Lancaster County commissioners are expected to vote today on whether to sign an agreement with the state Department of Public Welfare's Office of Developmental Programs to administer [Who will administer? The state or the county?] portions of the state-mandated mental retardation program on behalf of the office [on behalf of which office? The department? The county? The state? Will the county administer on behalf of the state or will the state administer on behalf of the county, under the proposed agreement?]

If the commissioners vote to give up the administration duties [So it's a county program, at least parts of which would be transferred to the state. Otherwise, the county wouldn't be "giv{ing} up" anything], they'll have virtually no say in how county residents covered by those parts of the program are served because the state office on July 1 took control of the millions of dollars doled out for the program each year to Lancaster and Pennsylvania's 66 other counties [So.. the county currently has control over only a portion of the program - which they're thinking of giving up as well - because the state swallowed up the remainder {i.e. therefore currently not county controlled portion} of the program when they took control of the funding? I can only make sense of this by talking of portions because otherwise the fact that you have two conditional statements, signaled by two premise indicators - "if" and "because" - raises the question: Is it the case that the county commissioners would, hypothetically, lose their say if in fact they vote to give up administration duties? Or did they already lose this say when the state took over the funding?]
"The state took the money, but they want us to keep doing the work," Commissioner Craig Lehman said. "It's not a good situation, but I think the right thing to do for the individuals with learning disabilities in our county is to sign the agreement."

################

» **Aim of the task**
Using the excerpt above on the Lancaster County commissioners' vote, mark each statement yes if it agrees with the text or no if it does not, and quote the deciding words exactly: (a) Pennsylvania has 66 counties besides Lancaster County; (b) it was a county office that took control of the program's money on July 1; (c) Commissioner Craig Lehman thinks that signing the agreement is the right thing to do for the individuals with learning disabilities in the county.

################

# Surrogate-model predictions for known or invented materials (not simulated directly)

AgBi3As2S2 (P-4m2) was studied in ML-r2SCAN+rVV10, where its K equals 52 GPa.

Si12Ni2Ge6IrPt9 (I4/mmm) was studied in ML-DFT-r2SCAN, where its K equals 173 GPa.

Within ML-DFT-r2SCAN, La2Ni6ZnB (R-3m) is found to have a K of 122 GPa.

Within ML-DFT-r2SCAN, Mg2ZrMo9 (R-3m) is found to have a K of 185 GPa.

Within ML-DFT-r2SCAN, Ba2Ca4TaNb2Sb3O21 (P-1) is found to have a K of 122 GPa.

Within ML-DFT-r2SCAN, Ba2Pt3AgSi4 (P-4m2) is found to have a K of 101 GPa.

Eu2MnCo4P8 (I4/mmm) was studied in ML-DFT-r2SCAN, where its K equals 121 GPa.

Ti5H10Br2O6 (P21) was studied in ML-r2SCAN+rVV10, where its K equals 30 GPa.

Within ML-DFT-r2SCAN, V7Ga8Ni18Ru (P-43m) is found to have a K of 201 GPa.

C2H7N4O5PZn (P21/c) was studied in ML-DFT-r2SCAN, where its K equals 30 GPa.

La3RhPdAs3Ge (P-6) was studied in ML-DFT-r2SCAN, where its K equals 90 GPa.

Within ML-DFT-r2SCAN, Ba2Sr2Sb4PdPt (C2/m) is found to have a K of 46 GPa.

Within ML-DFT-r2SCAN, In7Sn (Cm) is found to have a K of 42 GPa.

O5H3CuIAs3S (P21/c) was studied in ML-r2SCAN+rVV10, where its K equals 16 GPa.

Y3Al6In3Si6Au (P-62m) was studied in ML-DFT-r2SCAN, where its K equals 77 GPa.

Within ML-DFT-r2SCAN, Y3ZrMnZn8 (Imm2) is found to have a K of 81 GPa.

################

» **Exercise response**
(a) Yes: "Lancaster and Pennsylvania's 66 other counties"
(b) No: "the state office on July 1 took control of the millions of dollars"
(c) Yes: "I think the right thing to do for the individuals with learning disabilities in our county is to sign the agreement"